The new unofficial B.A.S.S. ambassador from Brazil had this to say when interviewed at the second Northern Open of 2012 in Detroit.

“I don’t understand why there are not 1,000 people standing in line to be co-anglers in B.A.S.S. This is the best experience ever. Like today, I had a local angler and we caught fish all day long. I learned a lot from him and made a new friend. It’s unbeatable.”

Malucelli, now 45, said The Bassmasters TV series continues to be a vital connection to the growing contingent of bass anglers in Brazil. Bass clubs are organizing. A national championship attracts upwards of 200 anglers. The Brazilian economy is booming, and the anglers want the same lures as their American counterparts.

The Bassmasters show changed the course of bass fishing for us in Brazil,” he said. There’s a blue peacock bass that is very similar to the largemouth. Before, we only thought it was a summertime fish to be caught on topwater. Then we saw American pros catching largemouth with deep crankbaits and big jigs in deep water. So we did that, too. And now we can catch the blue peacock year-round.”

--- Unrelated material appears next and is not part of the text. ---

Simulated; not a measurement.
{"formula": "BaGdFe2O5", "space_group": "Pmma", "property": "lattice thermal conductivity", "of": {"temperature_K": 300}, "method": {"name": "the phonons' Boltzmann equation with three-phonon, four-phonon and isotope scattering but none by spins, and wave-like tunnelling between branches, on forces from r²SCAN+U", "program": "The DFT code, phono3py 4.13 and FourPhonon 1.3, with our own scripts for the force constants", "known_error": "In our test of r²SCAN near 300 K on 7 crystals with such strongly damped phonons, it was typically a factor of 1.4 from the measured value, and mostly too low. None of those was a metal or a magnet, or held hydrogen."}, "notes": ["The conductivity is a mean over directions, for the perfect lattice as it is at 0 K, whether or not that survives to this temperature.", "The force constants were fitted to the forces in 40 randomly displaced supercells, with Born charges found by perturbation theory with PBEsol+U, on the crystal as relaxed in that, with a U of 3.5 eV on Fe.", "The strongest bonds set the cubic forces' share, which says little of a loosely held atom.", "The carriers' medians are weighted by the heat that each mode carries, and that of the free path needn't be the product of the other two. These medians follow whichever modes still carry the heat, so more scattering can raise them.", "Branches are counted from the lowest at each wavevector.", "The phonons' mesh has 385 wavevectors, and a listed mode's share of the heat is that of all its equivalent wavevectors together. The modes nearest Γ also stand for the longer waves that the mesh misses, so their shares, and those of the lowest frequencies, depend on the mesh.", "Tunnelling between branches is in the conductivity, and is left out of the shares of the heat and of the medians.", "An element's sites are numbered in the order in which the structure lists them.", "The heat capacity and the diffusivity too are the vibrations' alone.", "Wavevectors q are in the reciprocal axes of the conventional cell.", "The remaining notes are on the crystal's structure and ground state.", "In our tests on oxides, the gap in r²SCAN with a U missed measured ones by 0.5 eV on average, and was about as often too wide as too narrow.", "r²SCAN+U can choose the wrong magnetic order, or give one to a crystal that really has none."], "caution": "Some of these results are doubtful; see the notes after them.", "structure": {"cell": {"a": 8.117, "b": 3.861, "c": 7.597}, "sites": [["Ba", "2a", 0, 0, 0], ["Gd", "2c", 0, 0, 0.5], ["Fe", "2f", 0.25, 0.5, 0.2529], ["Fe", "2f", 0.25, 0.5, 0.7326], ["O", "2e", 0.25, 0, 0.3114], ["O", "2e", 0.25, 0, 0.6811], ["O", "2f", 0.25, 0.5, 0.0046], ["O", "4j", 0.0131, 0.5, 0.3087]], "relaxed_in": "r²SCAN+U (U = 2.5 eV on Fe)", "starting_structure": "a measured one from the Crystallography Open Database"}, "values": {"conductivity_W_per_m_K": 3.5, "conductivity_by_axis_W_per_m_K": {"a": 3.3, "b": 4.4, "c": 2.9}, "isotopically_pure_conductivity_W_per_m_K": 3.5, "conductivity_in_100_nm_grains_W_per_m_K": 2.7, "conductivity_by_axis_within_one_100_nm_grain_W_per_m_K": {"a": 2.5, "b": 3.5, "c": 2.2}, "frequency_below_which_heat_is_carried_in_100_nm_grains_cm-1": {"50%": 72, "90%": 319}, "percent_of_heat_by_the_lowest_three_branches_in_100_nm_grains": 49, "lattice_thermal_diffusivity_mm2_per_s": 1.3, "isochoric_heat_capacity_MJ_per_m3_K": 2.61, "heat_carriers": {"median_free_path_nm": 21, "median_speed_km_per_s": 2.7, "median_lifetime_ps": 8.3, "percent_of_heat_capacity_that_carries_half_the_heat": 0.83}, "frequency_below_which_heat_is_carried_cm-1": {"50%": 54, "90%": 264}, "percent_of_heat_by_frequency_cm-1": {"0 to 50": 42, "50 to 100": 30, "100 to 150": 7, "150 to 200": 6, "200 to 250": 4, "250 to 300": 3, "300 to 350": 1, "350 to 400": 1, "400 to 450": 1, "over 450": 4}, "percent_of_heat_by_branch": {"1": 18, "2": 23, "3": 19, "4": 3, "5": 4, "6": 2, "7 to 54": 31}, "modes_that_carry_the_most_heat": [{"branch": 3, "at": "q = (0, 1/11, 0)", "equivalent_wavevectors": 2, "frequency_cm-1": 47, "speed_km_per_s": 5.7, "lifetime_ps": 19, "percent_of_heat": 3.7}, {"branch": 3, "at": "q = (1/5, 0, 0)", "equivalent_wavevectors": 2, "frequency_cm-1": 47, "speed_km_per_s": 5.5, "lifetime_ps": 17, "percent_of_heat": 3.2}, {"branch": 3, "at": "q = (0, 0, 1/7)", "equivalent_wavevectors": 2, "frequency_cm-1": 33, "speed_km_per_s": 5.2, "lifetime_ps": 26, "percent_of_heat": 3.0}, {"branch": 3, "at": "q = (1/5, 0, 1/7)", "equivalent_wavevectors": 4, "frequency_cm-1": 54, "speed_km_per_s": 4.9, "lifetime_ps": 13, "percent_of_heat": 3.0}, {"branch": 3, "at": "q = (0, 1/11, 1/7)", "equivalent_wavevectors": 4, "frequency_cm-1": 54, "speed_km_per_s": 5.0, "lifetime_ps": 12, "percent_of_heat": 3.0}, {"branch": 2, "at": "q = (1/5, 0, 0)", "equivalent_wavevectors": 2, "frequency_cm-1": 32, "speed_km_per_s": 3.6, "lifetime_ps": 30, "percent_of_heat": 2.5}, {"branch": 2, "at": "q = (1/5, 1/11, 1/7)", "equivalent_wavevectors": 8, "frequency_cm-1": 38, "speed_km_per_s": 3.0, "lifetime_ps": 16, "percent_of_heat": 2.5}, {"branch": 2, "at": "q = (0, 1/11, 0)", "equivalent_wavevectors": 2, "frequency_cm-1": 31, "speed_km_per_s": 3.7, "lifetime_ps": 28, "percent_of_heat": 2.4}], "heat_capacity_weighted_anharmonic_linewidth_percent_of_frequency": 4.3, "cubic_forces_at_classical_thermal_displacements_percent_of_harmonic": 17, "four_phonon_percent_of_heat_carrying_phonons_scattering": 8, "tunnelling_percent_of_conductivity": 16}, "ground_state": {"method": "r²SCAN+U", "program": "dft", "energy_above_hull_meV_per_atom": 12, "magnetic_order": "antiferromagnetic"}, "notes_on_the_results": {"notes": ["The forces are those of the antiferromagnetic state that was calculated, at 0 K. Its spins or orbitals then have less symmetry than the crystal, so the fit averages the force constants over their domains, and misses the harmonic forces by 0.5%. Heat that the spins carry is left out, and so is their scattering of phonons. That scattering would lower the lattice's part, above all where the spins are disordered. In our test at 300 K, MnF₂, MnO and MnTe, and NiO and Fe₂O₃ with a U, came out at 0.7 to 1.4 times their measured conductivities, but Cr₂O₃ at 3.4 times.", "The conductivity would be 8% higher without four-phonon scattering, and unchanged in the relaxation-time approximation.", "Our own correction for the longest sound waves, which phono3py's mesh samples poorly, gives 13% of the conductivity.", "The grains' walls are taken to scatter every phonon. The conductivity in grains includes 0.55 W/(m K) of tunnelling, which was calculated again with the walls' scattering added to the modes' widths. The values by axis within one grain include tunnelling.", "Tunnelling isn't calculated again for the mean values without four-phonon scattering and with one isotope of each element, but is held at 0.55 W/(m K).", "By the fitted force constants, the lowest optical mode at Γ is 56 cm⁻¹, with 48% of its kinetic energy on Gd, 22% on O (14% on O4) and 21% on Ba; and the lowest mode of the waves that double the cell, at q = (0, 0, 1/2), is 45 cm⁻¹, moving the atoms mostly along a, with 65% of its kinetic energy on Gd, 21% on Fe (16% on Fe2) and 14% on O. A mode can be low because its atoms are heavy, so these shares needn't show which atom is held most loosely.", "At 300 K its phonons are strongly damped. Heat then also shifts their frequencies, which is left out, and can change the value by a third or more.", "A separate calculation of its harmonic spectrum, by frozen waves, found no imaginary mode at its own wavevectors.", "The remaining notes are on the crystal's structure and ground state.", "The lowest calculated mixture of competing phases rests on the fitted energy of Fe, with which that metal's compounds are usually off by 0.1 eV for each of its atoms, and seldom by over 0.3. Alloys and other metal-rich compounds of Fe are left out in r²SCAN+U, and one of them might lower the mixture."]}, "run_times": {"this_property": ["Drawing of randomly displaced supercells: 3 s on 4 vCPUs (AMD EPYC).", "r²SCAN+U single point, 44 runs (spin-polarised): from 53 s (108 atoms, 4 k-points) to 8.2 min (180 atoms, 2×2×2 k-mesh) on 16 vCPUs (AMD EPYC), summing to 2.4 h.", "PBEsol+U single point, 2 runs (36 atoms, 3×3×3 k-mesh, spin-polarised): 58 to 67 s each on 4 vCPUs (AMD EPYC).", "PBEsol+U search for the lowest filling of the orbitals (36 atoms, 8 k-points, spin-polarised, light settings): 66 s on 16 vCPUs (AMD EPYC).", "PBEsol+U relaxation, 2 runs (36 atoms, spin-polarised): 77 s (3×3×3 k-mesh, 13 steps) and 77 s (96 k-points, 2 steps) on 16 vCPUs (AMD EPYC).", "PBEsol+U single point with band energies, 3 runs (36 atoms, 96 k-points, spin-polarised): from 51 s (bands at 11 k-points) to 84 s (bands at 53 k-points) on 16 vCPUs (AMD EPYC), summing to 3.3 min.", "PBEsol+U DFPT permittivity and Born charges with their ground state (36 atoms, 54 k-points, further k-points of its own for the field's response, spin-polarised): 2.6 min on 16 vCPUs (AMD EPYC).", "phono3py and FourPhonon, phonon Boltzmann transport with three-phonon scattering and randomly sampled four-phonon processes, after a fit of force constants to given forces (18 atoms, 385 three-phonon q-points): 3.5 min on 16 vCPUs (AMD EPYC).", "Together these used 43 vCPU-hours."]}}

The American techniques have also brought shallow water success to the Brazilians.

“Before all we knew was topwater fishing for the largemouth and peacock bass,” he said. “But now guys are flipping and pitching, using the same techniques they see on the TV show.”

Conservation and catch-and-release are also catching on.

“B.A.S.S. as an organization is very important for us,” he said. “That is because you showed us a different side of fishing. Fishing in Brazil has always been about going out, catching something and bringing it to the table. And what we learned from B.A.S.S. was catch and release, the sporting side and the conservation side.”

Bass fishing in Brazil is where it was in the United States back in the 1980s, when The Bassmasters became a TV hit. Coincidentally, a new TV network just launched to feed the insatiable desire for knowledge by Brazilian bass anglers.

“It’s called FishTV and will be on 24 hours a day,” said Malucelli. “It will help us promote the sport, the catch-and-release, and make bass fishing just as great in our country.”

“We are so grateful to what B.A.S.S. has done for us and what the future might bring for anglers like me.”